Those "extraordinary musical gifts" have had an enduring impact on succeeding generations of artists; especially those now lumped into the genre called Americana, which didn't even exist in 1975. Coincidentally, Talley's seminal contribution to Americana is acknowledged in a new biography of Steve Earle, Fearless Heart, Outlaw Poet, by David McGee, who pinpoints Got No Bread, No Milk, No Money, But We Sure Got a Lot of Love as embodying all the attributes that came to distinguish Americana artists, writing: “The consciously retro approach of Americana ultimately seemed a tip of the hat to the populist traditionalism of James Talley, who emerged from nowhere in 1975 with Got No Bread, No Milk, No Money But We Sure Got a Lot of Love, a powerful album of classically styled traditional country and country-folk tunes, his original songs bespeaking a poet's eye for the telling details of the common man's struggle.
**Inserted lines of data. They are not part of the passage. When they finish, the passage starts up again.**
According to PET-OMat-S (machine-learned potential), ordered Sc₀.₈₇₅Ga₀.₁₂₅N (C2/m, monoclinic) has a Voigt–Reuss–Hill shear modulus of 133.4 GPa and an E_Hill of 325.6 GPa. According to GW (G0W0 from PBE), hexagonal CrSi₂ (+1% uniaxial strain parallel to [0001]) has a computed E_gap of 0.49 eV. In the lab, unstrained CrSi2 (P6222) shows a band gap of 0.35 eV. At the GGA-PBE level, CsCl-type ZnY (under 4 GPa) shows an electronic density of states near the Fermi level (within about 0.2 eV) of 1.136 states/eV per atom, a mean magnitude of the group velocity on the Fermi surface of 2.912 10⁵ m/s, an unscreened plasma energy averaged over polarisation directions of 4.162 eV and a mean ρ0 × λ over crystal directions of 9.995 10⁻¹⁶ Ω m². At the GGA-PBE level, BiCuCl₄ (R3̄m, rhombohedral) (remark: doubtful) shows a directional harmonic mean hole mass ⟨1/mh*⟩⁻¹ of 1.556 m₀. At the r²SCAN+rVV10 level, a 2D form of GeSe₂ shows an electron affinity (EA) of 5.65 eV. According to GGA-PBE, a 2D form of NiO has an electronic density of states near the Fermi level (within about 0.2 eV) of 0.674 states/eV per atom, a spin polarisation near the Fermi level of -38.71 % and a max. atomic spin moment ms of 0.857 μB. According to WC, Co₂Sc₃Si₃ (Cmcm, orthorhombic) (under 10 GPa) has an electronic density of states near the Fermi level (within about 0.4 eV) of 0.641 states/eV per atom. According to GGA-PBEsol, ordered Mg₀.₅Zn₀.₅SnO₃ (R3, rhombohedral) (+3.6% biaxial strain parallel to (0001), zero out-of-plane strain) (remark: doubtful) has a strain energy per atom of 34.88 meV atom⁻¹. At the LDA level, GaNiPd₂ (Pmm2, orthorhombic) shows a density ρ of 10.84 g/cm3, a ⟨dNN⟩ of 2.577 Å, an a-axis lattice constant of 2.810 Å, a b-axis lattice constant of 4.119 Å, a c-axis lattice parameter of 4.516 Å and a mean distance between the gallium site and the 12 closest atoms of 2.652 Å. At the SevenNet-l3i5 (machine-learned potential) level, a 2D form of Bi₂CrS₂Te₂ (+4.5% in-plane biaxial strain) shows a strain energy per atom of 22.51 meV atom⁻¹ and a mean normal membrane stress (tension positive) of 3.650 N/m. According to LDA, GaIn₂P₂As (P3̄m1, trigonal) has an atomic volume of 19.3 Å^3/atom. At the HSE06@PBE level, ZrAl₂SrO₆ (P4/mmm, tetragonal) shows a computed minimum direct energy gap of 4.328 eV. At the GFN1-xTB (tight binding) level, wurtzite GaAs (P63mc) (remark: without LO-TO splitting) shows a highest-frequency Γ mode without LO–TO splitting of 216 cm-1. Experiment gives GaAs (P63mc) a highest zone-centre phonon of 267 cm⁻¹ (nanostructure, Raman scattering at room temperature). At the PBE+D3(BJ) level, cubic CsPbBr3 (Pm-3m) (at 2 GPa) shows a computed minimum direct energy gap of 1.213 eV. According to r²SCAN, zircon-type ZrSiO₄ (under biaxial strain of +0.5% in the (100) plane) (remark: doubtful) has a CBM effective mass of 3.42 m₀. According to MACE-MPA-0+D3(BJ) (machine-learned potential), H₂Sb₂HfO₆ (P3̄m1, trigonal) has a lowest zone-centre optic mode frequency (negative when imaginary) of -86.18 cm-1. According to r²SCAN, Mn₃Sr₂O₅ (C2/m, monoclinic) has a magnetization M of 0.00 Bohr magnetons per atom. At the GGA-PBEsol level, ordered Cd₀.₅Mg₀.₅Se₀.₅Te₀.₅ (P4/mmm, tetragonal) (remark: without LO-TO splitting) shows a highest-frequency Γ mode without LO–TO splitting of 208 cm-1. According to GGA-PBE, ordered Hf₀.₇₅Zr₀.₂₅O₂ (I4̄2m, tetragonal) (under biaxial strain of -1% in the (001) plane) has an atomic volume of 11.1 Å^3/atom. At the PET-MAD-S 1.6 (machine-learned potential) level, InSc5N6 (Cm) shows a compression modulus of 154 GPa. According to r²SCAN, hexagonal NiTe (under biaxial strain of +1% in the (0001) plane) has a lowest zone-centre optic mode frequency (negative when imaginary) of 83.12 cm-1. According to SevenNet-0 (machine-learned potential), PbCa₂H₆ (P3̄m1, trigonal) has a compression modulus of 49 GPa. At the PET-OMAD-S (machine-learned potential) level, Zn₄Ca₃P₄ (Immm, orthorhombic) shows a ΔEf of -0.64 eV per atom. According to PBE+D3, ordered InGa₀.₅Al₀.₅O₃ (R3, rhombohedral) (remark: doubtful: it includes the strain energy of another functional's geometry) has a ΔEf of -1.96 eV per atom.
Simulation summary

Within DFT-r2SCAN, CdIn<sub>2</sub>SnAs<sub>3</sub>P (Cc, No. 9) is found to have an energy relative to the Cm order with 67% unlike pairs of 14.93 meV/atom.
Within WC, Fe3Te4 (C2/m) (remark: not the ground state) is found to have a net magnetic moment of 0.5 μB/atom.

Computed values

[r2SCAN+rVV10 with HSE06 band edges] P41212 SiO2(001) on Fd-3m Ge(111), fit 2: VBO (SiO2 relative to Ge) = -3.70 eV, CBO (SiO2 relative to Ge) = 3.18 eV
[r2SCAN+rVV10 with HSE06 band edges] film of SrHfO3(010) on SrTiO3(110), coincidence cell 4: VBO (SrHfO3 relative to SrTiO3) = 0.0566 eV, CBO (SrHfO3 relative to SrTiO3) = 2.46 eV
[r2SCAN+rVV10 with HSE06 band edges] P-3m1 MgBr2(0001) on I41/amd HfSiO4(100): VBO (MgBr2 relative to HfSiO4) = 1.12 eV, CBO (MgBr2 relative to HfSiO4) = -0.707 eV
[r2SCAN+rVV10 with HSE06 band edges] film of SnO2(110) on BaSe(100): VBO (SnO2 relative to BaSe) = -2.82 eV, CBO (SnO2 relative to BaSe) = -2.63 eV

First-principles data

r²SCAN predicts that LiBaBO3 (P21/c) has a calculated density of 4.46 g/cm3, a formation energy with respect to competing phases of -43 meV per atom and an atomisation energy per atom of 5.89 eV per atom.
1. AgRu3La6 [P21/m]: r2SCAN volume per atom 29 Å3/atom
2. ordered K2Se0.5S0.5 [R-3m]: r2SCAN+rVV10 volume per atom 35 Å3/atom
3. potassium tetraperoxotantalate(V) [I-42m]: r2SCAN volume per atom 15 Å3/atom
4. nickel digermanide [C2/m]: r2SCAN volume per atom 15 Å3/atom
5. Bi2Sr6ON [Fm-3m]: r2SCAN+rVV10 volume per atom 28 Å3/atom
6. PuMnCeO6 [P42nm]: r2SCAN+U volume per atom 14 Å3/atom
7. Cs2Mg3Br8 [C2/m]: r2SCAN+rVV10 volume per atom 34 Å3/atom
8. Ag2SrTe2 [Pnma]: r2SCAN+rVV10 volume per atom 28 Å3/atom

Formula & Symmetry & Case & Functional & Remark & Result \\
\hline
trigonal Bi5Au3Sb(10-10) & P31m, No. 157 & 11.7 Å film & PBEsol & - & mean distance to the nearest neighbour 2.840 Å; distance between the film's outermost nuclei 10.11 Å; shortest distance between two atoms 2.781 Å \\
hexagonal AlV3C2 & P63/mmc, No. 194 & N at the C position (N_C), 1 in 16 & r2SCAN & - & lattice constant a 2.898 Å; lattice constant c 17.89 Å; mean distance from the doped site to its 6 nearest neighbours 2.034 Å; change in volume per atom -0.208 % \\
rhombohedral BiInRb2Br6 & R3, No. 146 & Sr at the Rb position (SrRb) (site 1 of 2), 1 in 6 & HSE06 & - & net spin moment of the cell 1 μB; largest spin moment on one atom 0.409 μB \\
Pt3S2Se4 & - & isolated sheet & r2SCAN & - & lattice constant a 3.643 Å; lattice constant b 18.93 Å; height between the outermost atoms 2.848 Å \\
monoclinic Al4Au8Y & C2/m, No. 12 & neutral C interstitial (C_i), 26-atom cell, from the pure elements & r2SCAN & - & formation energy 2.97 eV \\
tetragonal Zn5HgTe6 & P-4m2, No. 115 & neutral Te vacancy defect (VTe) (site 2 of 3), 24-atom cell & DD-r2SCANH & - & theoretical widest gap near the Fermi level 1.751 eV; theoretical gap between filled and empty levels 1.751 eV \\
Ni2CuZn5 & I4/mmm & - & r2SCAN & - & density of states within about 0.4 eV of the Fermi level 0.381 states/eV per atom \\
orthorhombic ordered InP0.2As0.2Sb0.6 & Imm2, No. 44 & neutral In vacancy defect (VIn) (site 4 of 5), 30-atom cell, from the pure elements & LDA & doubtful: it includes the strain energy of another functional's geometry & formation energy 3.10 eV \\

He came by his populism honestly. Born in Oklahoma to a family that knew only struggle, Talley had lived in the belly of the beast of want, and grew up not bitter but rather with a deep affection for those who made something, anything of nothing, especially in the face of obstacles designed to keep them hidden in society's underbrush. ... As stated in his Nashville City Blues liner notes, Talley's driving philosophy speaks to the essence of the artists under the Americana umbrella, who do not reap the riches of their mainstream brothers and sisters, but have reason to believe their calling is honorable and vital.
“Talley: ‘My hat goes off to those who have not made a fortune from their music, but who have continued to have something to say, and have persisted and survived: Steve Young, Guy Clark, Townes Van Zandt, and many others. It's harder to create, it takes more effort, without the comfortable cushion of financial success. Who is to say what will last into history; what will be important, what will be a footnote? The music making millions in profits today may well be tomorrow's footnote. The music business, like the healthcare business, has been taken over by marketing people with MBA and law degrees, by corporate America. These people can quantify, they can read computer sales printouts, and make decisions based on numbers, but can they create? Can they feel? Do they have a vision? Can they recognize dreams? Can they see what is important in the long run, or do they even care? Is that their job? Most of the music that will last from today may well be some of the most obscure right now, rather than what is fed daily to the public over corporate-controlled radio stations. Everything cannot be reduced to its lowest common denominator. Everything cannot be foretold with numbers. Time will tell, as it always does.’”
"I'm trying to preserve my legacy," Talley says of the reissue of Got No Bread... on his Cimarron label. "I want people to know I came through this world and tried to do something meaningful. The final link in the artistic process is sharing your work with somebody else. That artistic desire is, I guess, the reason I'm doing this.”